Cloud monitoring and security firm Datadog has introduced Data Jobs Monitoring, which allows teams to detect problematic Spark and Databricks jobs anywhere in their data pipelines. It also allows them to remediate failed and long-running-jobs faster, and optimize over-provisioned compute resources to reduce costs, promises the provider.

Matt Camilli.

Jobs Monitoring is said to immediately surface specific jobs that need optimization and reliability improvements, while enabling teams to drill down into job execution traces so that they can correlate their job telemetry to their cloud infrastructure for “fast debugging.”

On the technology, Matt Camilli, head of engineering at Rhythm Energy, said: “My team is able to resolve our Databricks job failures 20 percent faster, because of how easy it is to set up real-time alerting and find the root cause of the failing job.”

“When data pipelines fail, data quality is impacted, which can hurt stakeholder trust and slow down decision making,” added Michael Whetten, VP of product at Datadog. “Data Jobs Monitoring gives data platform engineers full visibility into their largest, most expensive jobs, to help them improve data quality, optimize their pipelines and prioritize cost savings.”

Michael Whetten.

Out-of-the-box alerts immediately notify teams when jobs have failed or are running beyond automatically detected baselines, so this can be addressed before there are negative impacts to the end user experience. And recommended filters in Jobs Monitoring surface the most important issues that are impacting job and cluster health, so that they can be prioritized.
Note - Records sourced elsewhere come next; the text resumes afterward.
First-principles data

tetragonal Ba₂OSe (space group P4/nmm) | r2SCAN+rVV10 | highest phonon frequency: 457 cm-1 | highest longitudinal phonon frequency at gamma: 457 cm-1
orthorhombic Mg₆Ge₂Si (space group Immm) | HSE06+SOC | undoped conductivity over relaxation time (c, 300 K): 0.00028 ×10¹⁸ per Ω m s | undoped conductivity over relaxation time (c, 600 K): 0.088 ×10¹⁸ per Ω m s | undoped conductivity over relaxation time (c, 900 K): 0.78 ×10¹⁸ per Ω m s
rhombohedral IrTe₆Cl₃ (space group R3̄c), evaluated at temperature T = 300 K | r2SCAN+rVV10 | median speed (heat carriers along the worst direction): 1.1 km/s | median lifetime (heat carriers along the worst direction): 22 ps
CdSnSbP (space group I212121) | r2SCAN+rVV10 (remark: may be too low, without LO-TO splitting) | highest phonon frequency: 315 cm-1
DFT results

| crystal | space group | functional | formation energy [eV per atom] |
|---|---|---|---|
| tetragonal Cs2LiGaI6 (cesium lithium gallium iodide) | P4/mmm, #123 | MACE-MPA-0 (machine-learned potential) | -1.12 |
Simulation summary

crystal & symmetry & method & result \\
\hline
CsRb2NaF4 & Imm2 & HSE06 & heat of formation -2.66 eV per atom \\
In2Ga2NP2As & Pmm2 & PBEsol & atomic volume 20.5 Å3/atom \\
IrAsSe & P213 & PBEsol & Γ-point frequency of the computational cell's topmost phonon branch 278.4 1/cm \\
AlB3P3As & Pm & LDA & bulk elastic modulus 134 GPa \\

In addition, detailed trace views show teams exactly where a job failed in its execution flow, so they have the full context for faster troubleshooting. Also, multiple job runs can be compared to one another to expedite root cause analysis, and identify trends and changes in run duration, Spark performance metrics, cluster utilization and configuration.

Finally, resource utilization and Spark application metrics help teams identify ways to lower compute costs for over-provisioned clusters and optimize inefficient job runs.

A Gartner magic quadrant named the leading observability and APM vendors in 2023 as Dynatrace, Datadog, New Relic, Splunk, and Honeycomb. There were 14 other vendors mentioned in the MQ.